5. Use a dry palette
This may be controversial. Don’t use a wet palette when you really want to paint miniature details.
Maybe, this is blasphemous for those thinking a wet palette is the best tool to improve one’s miniature painting skill. Certainly, a wet palette has its place in a miniature painters toolkit. Wet palettes help you mix paint, keep paint from drying out (saves paint), and even helps you keep paint thin (see above), with exceptions.
On the other hand, wet palettes have several notable limitations. You need to maintain a wet palette, e.g., fill it with water, keep it clean from mold, and can make paint too thin and hard to control if excess water seeps into the palette paper. The proper use of a wet palette is different skill that I would argue is just as separate from other techniques used for painting miniatures.

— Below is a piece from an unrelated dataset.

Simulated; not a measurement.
{"formula": "MgCd2Se2S", "space_group": "Cmc2_1", "property": "point defect", "of": {"defect": "N on Se's site"}, "method": {"name": "HSE06 supercell at one k-point, with the atoms held where r²SCAN+rVV10 left them after a search in PBEsol, and corrected for its size", "program": "VASP 6.6.1, with our DFT code for the band gap and the permittivities, and pydefect 0.10.1 for the correction", "known_error": "Only two deep acceptors' levels were checked, which were 0.06 and 0.13 eV deeper than measured; it binds localised holes less deeply than our study in r²SCAN, by up to 2 eV in the widest gaps."}, "notes": ["Charges from +1 to −1 were calculated, in a supercell of 48 atoms whose images lie 10.0 Å apart. There, at one mean-value k-point, away from Γ, VASP relaxed nine defect structures with PBEsol, and then, with r²SCAN+rVV10, the best at each charge that the defect held. A relaxation stops, often at its first step in the second functional, once it is predicted to gain under 4 meV more in the first or 8 meV in the second, and that gain is counted. One that runs out of steps may have up to 50 meV left. The size correction (after Kumagai and Oba) uses a static permittivity of 8.1 to 8.7 by axis.", "Only the nearest neighbours are listed, so longer bonds may be left out.", "The remaining notes are on the crystal's structure and ground state.", "The gap in r²SCAN+rVV10 is typically 20 to 30% too narrow, by our tests."], "caution": "Some of these results are doubtful; see the notes after them.", "structure": {"cell": {"a": 12.679, "b": 7.286, "c": 6.844}, "sites": [["Mg", "4a", 0, 0.153, 0], ["Cd", "8b", 0.1608, 0.3266, 0.4818], ["Se", "8b", 0.1607, 0.327, 0.869], ["S", "4a", 0, 0.1538, 0.3571]], "relaxed_in": "r²SCAN+rVV10", "starting_structure": "a calculated one from the Alexandria database"}, "values": {"host_band_gap_eV": 2.46, "stable_charges": [0, -1], "further_charges_may_be_stable": true, "transition_levels": [{"charges": "0/-1", "above_valence_band_eV": 0.51, "below_conduction_band_eV": 1.95}]}, "ground_state": {"method": "r²SCAN+rVV10", "program": "our DFT code", "energy_above_hull_meV_per_atom": 42, "magnetic_order": "none"}, "notes_on_the_results": {"notes": ["VASP then ran HSE06 on three of the defect's structures and on the perfect cell, with the atoms held. Those are the states that were stable in r²SCAN or might become so, and the hybrid hasn't tested any other charge. The valence-band top is the perfect cell's highest level, moved by r²SCAN's step from its k-point to the true top, and the gap of 2.5 eV is HSE06's by our DFT code.", "As the Fermi level rises through the gap, the defect's charge goes from 0 to −1. (0/−1) lies 0.51 eV above the valence-band top and 1.95 eV below the conduction-band bottom. No positive state was found to be stable in the gap (but no starting structure put a second hole into the first one's distortion).", "Counting from the valence-band top, the study from r²SCAN+rVV10's energies, in the same gap, has (0/−1) at 0.63 eV. That study's energy at a charge of 0 isn't plain r²SCAN's, whose self-interaction tends to spread a carrier. The trapped hole's energy is taken from its orbital, as calculated in the same structure without that carrier.", "At a charge of −1, it has 1 Mg at 2.01 Å and 3 Cd at 2.19 Å, where Se had 1 Mg at 2.56 Å and 3 Cd at 2.64 Å. At a charge of 0, with one unpaired electron and 69% of the atoms' spin on one N, it has 1 Mg at 2.06 Å and 3 Cd at 2.23 to 2.30 Å, where Se had 1 Mg at 2.56 Å and 3 Cd at 2.64 Å.", "With self-interaction taken out, the study in r²SCAN traps a hole 0.63 eV from the valence-band top, at a charge of 0. Methods can differ by half an eV or more on such a carrier, even on one structure.", "At a charge of +1 at least one starting structure didn't settle, or rearranged the whole cell, and is left out.", "HSE06 often makes so wide a gap too narrow, by a few tenths of an eV or, in the widest, by over 2 eV, so levels may lie further from one edge or both than is given, and one just inside the true gap may be missed."]}, "run_times": {"this_property": ["Our DFT code, r²SCAN single point, 2 runs (12 atoms): 14 s (36 k-points) and 30 s (120 k-points) on 4 vCPUs (AMD EPYC).", "Our DFT code, r²SCAN single point with band energies, 2 runs (12 atoms, 36 k-points): 13 s (bands at 4 k-points) and 38 s (bands at 55 k-points) on 4 vCPUs (AMD EPYC).", "Our DFT code, HSE06 single point with band energies (12 atoms, 36 k-points, bands at 1 k-point): 86 s on 16 vCPUs (AMD EPYC).", "Our DFT code, r²SCAN single point with band energies (12 atoms, 64 k-points, bands at 4 k-points): 12 s on 4 vCPUs (AMD EPYC 9R45).", "Our DFT code, r²SCAN DFPT Γ-point phonons, permittivity and Born charges with their ground state (12 atoms, 60 k-points, 5×5×5 k-mesh for the density and further k-points of its own for the field's response): 7.2 min on 4 vCPUs (Intel Xeon 6975P-C).", "pydefect, finite-size charge corrections, 18 runs: 2 to 5 s each on 4 vCPUs (AMD EPYC), summing to 46 s.", "Its runs, timed or not, include those on the perfect crystal, and the semilocal search for the defect's structures."]}}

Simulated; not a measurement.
{"formula": "V2Fe3Zn2", "space_group": "Cmmm", "property": "relaxed structure and formation energy", "method": {"name": "r²SCAN", "program": "dft", "known_error": "On magnetic metals in our tests, it missed measured formation enthalpies by 0.08 eV per atom and volumes by 2% on average. Its competing phases and elements may have used any of our builds. Put on one zero, their energies agreed within 0.13 meV per atom in nine of ten, but about one magnetic run in fifty ended in another state."}, "notes": ["A learned potential took the relaxation's first steps, and DFT finished it. No distortion of lower symmetry was looked for, except any that an order of spins or orbitals brings, so the crystal may be unstable against one.", "The hull is built from a list of measured and predicted phases of these elements, in the same method. Most of those were relaxed by a learned potential and then loosely by DFT, which in a few left the potential's cell as it was.", "In our tests the cohesive energies of 22 transition metals missed by 0.4 eV per atom on average, and a compound carries its elements' errors in proportion.", "The states at the Fermi level are averaged over about 0.1 eV.", "A label such as Fe1 counts that element's sites, in the structure's order.", "The formation energy is relative to bcc V, ferromagnetic bcc Fe and hcp Zn.", "Our list of phases has no other structure of this formula, so none was compared.", "r²SCAN puts the magnetic metals Cr, Fe and Co too low in energy beside many of their compounds, so one that has been made can seem unstable, most of all where that element is among its competing phases. In our tests, the formation energies of CoSb, Co₂P, Zr₂Co, HfCo₂, FeGe, FeSi and Cr₃Si lay about 0.1 to 0.2 eV per atom above measured ones, but those of Pt's alloys with Cr or Fe (CrPt₃, FePt, FePt₃ and Fe₃Pt) lay about as far below.", "r²SCAN can give a metal moments that are too large, or that the real one lacks, and can choose the wrong order."], "values": {"formation_energy_eV_per_atom": 0.032, "energy_above_hull_meV_per_atom": 149, "cohesive_energy_eV_per_atom": 3.72, "band_gap_eV": 0.0, "states_at_fermi_level_per_eV_per_atom": 0.52, "unenhanced_sommerfeld_coefficient_mJ_per_K2_per_mol_of_atoms": 1.22, "density_g_per_cm3": 7.18, "volume_Å3_per_atom": 13.23, "magnetic_order": "antiferromagnetic", "kind_of_order_is_decided_in_this_method": true, "net_moment_μB_per_formula_unit": 0.0, "dimensions_of_bonding": 3, "is_polar": false, "nearest_neighbours_Å": {"V–Fe": 2.48, "Zn–Zn": 2.54}, "neighbours": {"V": "8 Fe (4 at 2.48 and 4 at 2.56 Å), 1 Zn at 2.79 Å and 5 V (1 at 2.94, 2 at 2.95 and 2 at 2.96 Å)", "Fe1": "8 V at 2.56 Å and 6 Fe (2 at 2.80, 2 at 2.95 and 2 at 2.96 Å)", "Fe2": "4 V at 2.48 Å, 4 Zn at 2.55 Å and 1 Fe at 2.80 Å", "Zn": "6 Zn (2 at 2.54, 2 at 2.95 and 2 at 2.96 Å), 4 Fe at 2.55 Å and 1 V at 2.79 Å"}, "lowest_mixture_of_other_formulas": [{"formula": "VFe3", "space_group": "Immm", "share_of_atoms": 0.571, "formation_energy_eV_per_atom": -0.115, "structure_is_from": "our own calculations"}, {"formula": "VZn2", "space_group": "I4/mmm", "share_of_atoms": 0.429, "formation_energy_eV_per_atom": -0.12, "structure_is_from": "Alexandria"}], "energy_above_that_mixture_meV_per_atom": 149}, "structure": {"cell": {"a": 2.961, "b": 21.174, "c": 2.953}, "sites": [["V", "4i", 0, 0.0694, 0], ["Fe", "2c", 0.5, 0, 0.5], ["Fe", "4j", 0, 0.3679, 0.5], ["Zn", "4i", 0, 0.2013, 0]], "relaxed_in": "r²SCAN", "before_relaxation": {"source": "a calculated one from the Alexandria database", "space_group": "Cmmm", "cell": {"a": 2.843, "b": 21.797, "c": 2.867}, "sites": [["V", "4i", 0, 0.0681, 0], ["Fe", "2c", 0.5, 0, 0.5], ["Fe", "4j", 0, 0.3751, 0.5], ["Zn", "4i", 0, 0.1994, 0]]}}, "run_times": {"relaxation_and_ground_state": ["The learned potential PET-OMat, first guess at the structure, which DFT may not use (7 atoms): 9 s on 4 vCPUs (AMD EPYC).", "r²SCAN single point, 2 runs (7 atoms, spin-polarised): 30 s (120 k-points) and 82 s (585 k-points, light settings) on 4 vCPUs (AMD EPYC).", "r²SCAN single point (7 atoms, 800 k-points, spin-polarised, light settings): 32 s on 16 vCPUs (AMD EPYC).", "r²SCAN relaxation, 5 runs: from 12 s (7 atoms, 585 k-points, 7 steps) to 30 s (7 atoms, 585 k-points, spin-polarised, 6 steps) on 16 vCPUs (AMD EPYC), summing to 1.7 min.", "r²SCAN single point, 17 runs (7 atoms, light settings): from 14 s (585 k-points) to 47 s (585 k-points, spin-polarised) on 4 vCPUs (AMD EPYC), summing to 8.2 min.", "r²SCAN single point, 22 runs (spin-polarised): from 13 s to 29 s (both of those: 14 atoms, 400 k-points, light settings) on 16 vCPUs (AMD EPYC), summing to 6.4 min.", "r²SCAN single point with band energies (14 atoms, 520 k-points, bands at 246 k-points, spin-polarised): 50 s on 16 vCPUs (AMD EPYC).", "Together these used 3.2 vCPU-hours."]}}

For new painters, the best reason for why I advocate the use of a dry palette is that it will teach you how paint behaves in its natural form. A wet palette distorts paint behavior. In a dry palette, you have the opportunity to observe paint when it’s straight from the pot or thinned out with some water.
Learning how paint behaves is essential for knowing how to paint details on minis. A dry brush helps you improve your understanding of paint dynamics. As you learn to mix and thin paint in a dry palette, you’ll grasp the ins and outs of how the paint loads and unloads from your brush. Importantly, with a dry palette you’ll avoid the overthinning that often occurs with a wet palette.
If you’re painting detailed parts of your model, you don’t want to fuss with paint you can’t predictably control with your brush. A dry palette will simplify the variables you need to control. Focus instead on the actual brush application on the detailed job in front of you.
In the long run, you’ll improve control over your paint with a dry palette. Try using a dry palette for better detail painting!
I’ve been painting miniatures for a long time as a hobby as a commissioned painter. I’ve spent a lot of time and money trying new things and techniques. When it comes to painting miniatures, there will be a point when your skills plateau and improvements come more slowly. For fine detail painting, you may think your tools are the limitation, but there are other things you can do you help you.
To summarize, here are 5 tips to improve your ability to paint details on miniatures:
- Maintain a comfortable body posture
- Take painting breaks
- Use a larger brush
- Thin your paints (but not too much)
- Use a dry palette
There are more ways to improve precise detail painting on miniatures, including advanced brush handling skills (e.g., finger placement, etc., a topic deserving its own article), and surface preparation (including mold-line removal, sanding, gap-filling, priming, etc).
Of course, if I missed a tip or trick that you found helpful for painting miniatures, I’d love to hear from you. Thank you for reading!